Tuesday, November 30, 2010

What Do I Know of Holy?

I wrote this on Oct. 1st, 2010. The title came from a song I heard in youth one night. Still every time I hear this song I just want to cry my eyes out. It's such a powerful song! It's by Addison Road.

I listen to this song called "What Do I Know of Holy". It has me thinking what do I know? What do I know about who put me in motion? It has me crying and getting everything that I put in the back of my head to the front where I can see it! It doesn't make sense how one song can do all that. But maybe one it will make sense. So what do I know of holy? Anything at all? It's like I know the same old, same old stuff but I want to know more. Why is it when I try to talk to God I always have whats going on the next day or the week before? Am I focused or just not listening? Or am I trying to hard? How is it I trust you and know that everything is in your hands but yet I don't come to you? I just don't understand. It's so easy for me to not say anything at all about things, but then I go write them all down instead of going to you. And here I am doing it again. Whats wrong with me? I feel different then all the others in my youth group. Why? I always seem to ask "why" a lot. I always ask questions. Do I get my answers? Not all the time, but who does? I feel afraid, scared to know the truth. Maybe that's it. I will probably find out sometime. But this is just the truth about how I feel on somethings. Hopefully, I can get over this and move on and grow closer to God. Like I am right now. There are some powerful things going on at my church. It's UNBELIEVABLE and AMAZING!

Back to normal? Well, maybe not.

I wrote this on June 25th 2010. Right before my sister's 12th birthday. I had a lot on my mind since her birthday was the very next day.

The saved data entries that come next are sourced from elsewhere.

Surrogate-model predictions for known or invented materials (not first-principles results).

ML-r2SCAN+rVV10 gives GdIF in P63mc an energy change from FM to the most stable non-FM ordering of -9 meV per magnetic atom.

ML-DFT-r2SCAN gives CrSrGeP2 in Pbcm an energy change from FM to the most stable non-FM ordering of -52 meV per magnetic atom.

ML-DFT-r2SCAN gives In2Be6Gd6Nd2O21 in P21 (remark: 4f moments left out) an energy change from FM to the most stable non-FM ordering of -2 meV per magnetic atom.

ML-DFT-r2SCAN predicts that CuFe2VB4 in Pmmm has an energy change from FM to the most stable non-FM ordering of -20 meV per magnetic atom.

ML-DFT-r2SCAN gives ZrGd in Pmn21 an energy change from FM to the most stable non-FM ordering of -4 meV per magnetic atom.

ML-DFT-HSE06 predicts that ZnCrO5P in C2/c has an energy change from FM to the most stable non-FM ordering of -20 meV per magnetic atom.

ML-DFT-r2SCAN predicts that Ir3Ca2 in P4332 has an energy change from FM to the most stable non-FM ordering of 2 meV per magnetic atom.

ML-r2SCAN+rVV10 gives V2S3 in P21/c an energy change from FM to the most stable non-FM ordering of -19 meV per magnetic atom.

{"compound": "Ti5Fe4Ru (100)", "space_group": "#123", "method": "ML-r2SCAN", "WF [eV]": 3.8}
{"compound": "Pt2HfS6", "space_group": "#12", "method": "ML-r2SCAN+rVV10", "electron band mass [m_e]": 0.7}
{"compound": "In0.0625Ga0.9375As0.875P0.125/AlAs0.4375P0.375Sb0.1875 on Ge(110)", "method": "ML-HSE06+SOC", "remark": "this method failed a lab check", "valence band step from AlAs0.4375P0.375Sb0.1875 to In0.0625Ga0.9375As0.875P0.125 [eV]": 0.3}
{"compound": "GaSc2P3 (010)", "space_group": "#9", "system": "from the bulk band edges", "method": "ML-r2SCAN", "ionization potential (IP) [eV]": 4.9}
{"compound": "non-crystalline GeO2–Ta2O5–Sc2O3 (66.7 mol% GeO2, 28.7 mol% Ta2O5, 4.7 mol% Sc2O3)", "method": "ML-r2SCAN", "remark": "a learned potential made the glass", "formation energy per atom (ΔEf) [eV per atom]": -2.6}
{"compound": "non-crystalline Ta2O5–SiO2–Y2O3–SrO (36.9 mol% Ta2O5, 48.2 mol% SiO2, 5 mol% Y2O3, 9.9 mol% SrO)", "method": "ML-r2SCAN", "remark": "a learned potential made the glass", "predicted Eg (with band tails) [eV]": 3.9}
{"compound": "largely disordered Re3Ca on a-HfSiO4", "method": "ML-r2SCAN", "remark": "a learned potential made the glass; this method failed a lab check", "effective work function [eV]": 3.7}
{"compound": "PdSn3 on 4H-SiC(000-1)", "method": "ML-r2SCAN with HSE06 band edges", "remark": "this method failed a lab check", "Schottky barrier to the conduction band [eV]": 2.4}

Values estimated by a neural network for possibly hypothetical materials (not first-principles results).

Within ML-r²SCAN+rVV10 with HSE06 band edges, R-3m Bi2Te2Se(0001) on P42/mnm TiO2(101) is found to have a valence band discontinuity ΔE_v (positive if higher in Bi2Te2Se) of 2.04 eV.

Machine-learning estimates for possibly hypothetical materials (not calculations):

According to ML-HSE06 with spin–orbit coupling, the junction between In<sub>0.0625</sub>Al<sub>0.625</sub>Ga<sub>0.3125</sub>N and GaN, pseudomorphic on AlN(10−10) has a predicted bandgap of In<sub>0.0625</sub>Al<sub>0.625</sub>Ga<sub>0.3125</sub>N of 4.29 eV. According to ML-r2SCAN+rVV10 and r2SCAN, BaY<sub>2</sub>CdBi<sub>2</sub>O<sub>8</sub> (C2/m, #12) has a frequency of the strongest IR mode of 305 cm⁻¹.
Properties predicted by machine learning for materials that may not exist

According to ML-r²SCAN+rVV10, CuUSi in No. 62 has a heat of formation of -0.4 eV atom⁻¹.

According to ML-r²SCAN with HSE06's shift, a-Al$_{0.6}$Ti$_{0.3}$Si$_{0.1}$O$_{1.7}$ (remark: a learned potential made the glass; this method failed a lab check) has an estimated Tauc-plot optical bandgap of 4.4 eV.

According to ML-DFT-r2SCAN, SnZr$_4$C$_2$S in No. 187 has a bulk elastic modulus of 151 GPa.

According to ML-DFT-PBEsol, the (10$\bar{1}$0) Zn$_6$Al$_2$P$_3$ surface in No. 189 has a surface energy σ of 0.6 J m⁻².

At the ML-DFT-r2SCAN level, the (101) CuRbO surface in No. 139 shows a surface energy σ of 0.3 J m⁻².

At the ML-DFT-r2SCAN level, Pd$_7$IrSb$_8$ in No. 164 shows an intraband plasma frequency of 5.0 eV.

According to ML-r²SCAN+rVV10, In$_3$YO$_6$ in No. 11 has an electron effective mass m* of 0.3 m0.

According to ML-DD-RSH-CAM, Cd on Ag's site in Ag2SO3 in P21/c (remark: further charges may be stable) has a (+/0) charge transition level above the VBM of 3.1 eV.

At the ML-r²SCAN+rVV10 level, the (153) PdAg$_2$Ba$_6$ surface in No. 69 shows a surface energy σ of 0.4 J m⁻².

At the ML-r²SCAN with HSE06 band edges level, the point defect Sr$_{Ca}$ in Sr$_2$CaAs$_2$O$_8$ in No. 166 (under the most favorable growth conditions for the defect) (remark: further charges may be stable) shows a ΔH$_f$ (E$_F$ = E$_{VBM}$ + E$_g$/2) of 0.0 eV.

According to ML-HSE06 with spin–orbit coupling, Si0.25Ge0.75/ZnSe0.9375Te0.0625 on Si0.25Ge0.75(001) (remark: this method failed a lab check) has a conduction band discontinuity ΔE$_c$ (positive if higher in ZnSe$_{0.9375}$Te$_{0.0625}$) of 0.0 eV.

At the ML-r²SCAN+rVV10 level, Ca$_4$GeI$_4$ in No. 12 shows an electron effective mass m* of 0.5 m0.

{"formula": "FeMnO3", "sg": "P1", "xc": "ML-r2SCAN+U and HSE06", "static k value": 17.1}
{"formula": "triclinic Li₄Sc₆SiPb₃O₁₆", "sg": "P1, No. 1", "xc": "ML-r2SCAN", "static k value": 26.2}
{"formula": "triclinic RbYNb₄P₂S₂₀", "sg": "P1, No. 1", "xc": "ML-HSEsol", "static k value": 7.9}
{"formula": "Sr9Ni7O21", "sg": "R-3c", "xc": "ML-r2SCAN+U and HSE06", "static k value": 15.0}
{"formula": "tetragonal Nd₂ZrMoO₆", "sg": "I4/mmm, No. 139", "xc": "ML-r2SCAN+U and HSE06", "static k value": 29.1}
{"formula": "hexagonal Sr₂GeO₃(CN₂)", "sg": "P6̄2m, No. 189", "xc": "ML-PBE0", "static k value": 9.5}
{"formula": "hexagonal Ca₆Cr₈CuO₂₂", "sg": "P6₁, No. 169", "xc": "ML-r2SCAN+U and HSE06", "static k value": 15.7}
{"formula": "CoAl4O7", "sg": "Cmcm", "xc": "ML-r2SCAN+U and HSE06", "static k value": 6.51}
{"formula": "rhombohedral Li₈TiO₆", "sg": "R3̄, No. 148", "xc": "ML-HSE06", "static k value": 15.2}
{"formula": "monoclinic Ra₄Ba₂Sn₅TiO₁₈", "sg": "C2/m, No. 12", "xc": "ML-r2SCAN", "static k value": 27.6}
{"formula": "rhombohedral BaCu₂(AsO₄)₂", "sg": "R3̄, No. 148", "xc": "ML-r2SCAN+U, with HSE06's ε∞", "static k value": 10.6}
{"formula": "monoclinic AgAlTeSe", "sg": "Cc, No. 9", "xc": "ML-r2SCAN and r2SCAN+rVV10", "static k value": 9.0}
{"formula": "monoclinic LiGaGe₂Se₆", "sg": "Cc, No. 9", "xc": "ML-HSEsol", "static k value": 8.6}
{"formula": "BaPb2Ti2O7", "sg": "Imm2", "xc": "ML-r2SCAN", "static k value": 51.3}
{"formula": "MgSc2Se4", "sg": "Imma", "xc": "ML-HSEsol", "static k value": 16.0}
{"formula": "Cs2Ta3In2SnCl15", "sg": "P1", "xc": "ML-r2SCAN and r2SCAN+rVV10", "static k value": 11.5}
{"formula": "monoclinic K₆Sr₄ClF₁₃", "sg": "P2₁, No. 4", "xc": "ML-r2SCAN", "static k value": 7.1}
{"formula": "Sr2YIn3O8", "sg": "P4/mmm", "xc": "ML-r2SCAN", "static k value": 17.6}
{"formula": "trigonal RaMnIrO₆", "sg": "P312, No. 149", "xc": "ML-r2SCAN+U and HSE06", "static k value": 14.9}
{"formula": "orthorhombic CaSe₂O₅", "sg": "Pbcn, No. 60", "xc": "ML-r2SCAN and HSE06", "static k value": 7.6}
{"formula": "triclinic InGeVF₆", "sg": "P1, No. 1", "xc": "ML-r2SCAN+U+rVV10 and HSE06", "static k value": 14.8}
{"formula": "monoclinic HfGe₂O₆", "sg": "C2/c, No. 15", "xc": "ML-r2SCAN and HSE06", "static k value": 8.8}
{"formula": "NaGe2N3", "sg": "Cmc21", "xc": "ML-r2SCAN", "static k value": 9.2}
{"formula": "monoclinic AgAuI₂", "sg": "C2/c, No. 15", "xc": "ML-HSEsol", "static k value": 7.4}
{"formula": "cubic Ag₂NiPu₃O₈", "sg": "P4₃32, No. 212", "xc": "ML-r2SCAN+U and HSE06", "static k value": 14.8}
{"formula": "tetragonal LiTiNbO₅", "sg": "I4/m, No. 87", "xc": "ML-r2SCAN", "static k value": 30.8}
{"formula": "rhombohedral HoInO₃", "sg": "R3̄, No. 148", "xc": "ML-r2SCAN and HSE06", "static k value": 13.2}
{"formula": "hexagonal YThPa₂AlO₁₀", "sg": "P6₃/mmc, No. 194", "xc": "ML-r2SCAN", "static k value": 24.5}
{"formula": "MgV2O6", "sg": "C2/m", "xc": "ML-r2SCANh", "static k value": 13.1}
{"formula": "tetragonal CaCo₃(P₂O₇)₂", "sg": "I4̄m2, No. 119", "xc": "ML-r2SCAN+U and HSE06", "static k value": 8.4}
{"formula": "triclinic CsS₃Br₂", "sg": "P1̄, No. 2", "xc": "ML-r2SCAN and r2SCAN+rVV10", "static k value": 6.7}
{"formula": "tetragonal KTcO₄", "sg": "I4₁/a, No. 88", "xc": "ML-r2SCAN", "static k value": 5.47}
Crystal, Space group, Functional, Result
K₆HBr₃Cl₂, C2/m, ML-r2SCAN+rVV10, valence-band hole effective mass 14.2 m_0
Fr2CaH4, I4/mmm, ML-DFT-r2SCAN, valence-band hole effective mass 1.47 m_0
CaV₃O(AsO₄)₃, P-1, ML-r2SCAN+U, valence-band hole effective mass 7.4 m_0
YLu₃Cr₆O₂₄, P2₁/m, ML-DFT-r2SCAN, valence-band hole effective mass 14.7 m_0
SrCa2SnH2, Cmcm, ML-DFT-r2SCAN, valence-band hole effective mass 0.42 m_0
K₂Cu₃S₂F₁₃, Cmm2, ML-DFT-r2SCAN, valence-band hole effective mass 10.7 m_0
Y₇Ho₂Al₂V₈AsO₃₈, C2/c, ML-DFT-r2SCAN, valence-band hole effective mass 13.0 m_0
C₂₆H₃₀Hf₄O₉, P1, ML-r2SCAN+rVV10, valence-band hole effective mass 11.2 m_0
Zn₃AlPS₃, Immm, ML-DFT-r2SCAN, valence-band hole effective mass 0.63 m_0
NaNdSe2, R-3m, ML-r2SCAN+rVV10, valence-band hole effective mass 0.94 m_0
C₂H₆N₃O₄PS, Cc, ML-r2SCAN+rVV10, valence-band hole effective mass 10.2 m_0
Li₂NdBS₄, Pc, "an ML model of a calculation of effective masses (r2SCAN on HSE06's structure, without spin-orbit coupling)", mean hole effective mass m_h* 0.91 m_0
CsBiP2Se6, P21, ML-r2SCAN+rVV10, valence-band hole effective mass 2.29 m_0
Ag2CeBr6, R-3, ML-r2SCAN+rVV10, valence-band hole effective mass 3.8 m_0
CsGdCoWO₆, P2₁, ML-r2SCAN+U, valence-band hole effective mass 8.3 m_0
Ca₃Hf₃CrAg₁₁F₃₂, I-4, ML-DFT-r2SCAN, valence-band hole effective mass 21.1 m_0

Estimates, from a fitted model

ML-estimated enthalpy of formation from the elements [eV per atom]:
PO: -1.60
CaZn4: -0.24
PZn: -0.30
Bi2MnO4: -1.50
HNSr2: -0.74
F2ILiO2: -1.52
Ga2K16MgS16Si2: -1.41
ClGaO: -1.89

After a while you would think that you would go back to normal. Like have the same routine, i guess? Sit, hang out, and talk to the same people. But it doesn't happen like that. Nothing is going to be the same. Think about it, how are you going to go back to doing the same old thing you were doing before everything happened? When something major happens like losing a loved one that you saw all the time. How do you get through those day or the times your just having a rough day? Do you just lie around all day and be in a bad mood? What if your one of those people who think if you say their name around certain people that thier going to start crying, do you just not talk about that person infront of them? Even if they say it's alright. It's because you feel uncomfortable talking about them. Bit the question iswhen or willyou ever get back to having a normal like? Maybe so! I guess nothing will go back to being completely normal. It'll be different at first. But it's like your getting to start over..Finding a new life. Trying new things that you've never done before. It can be fun and exciting! But, also kinda hard. You can get through it though.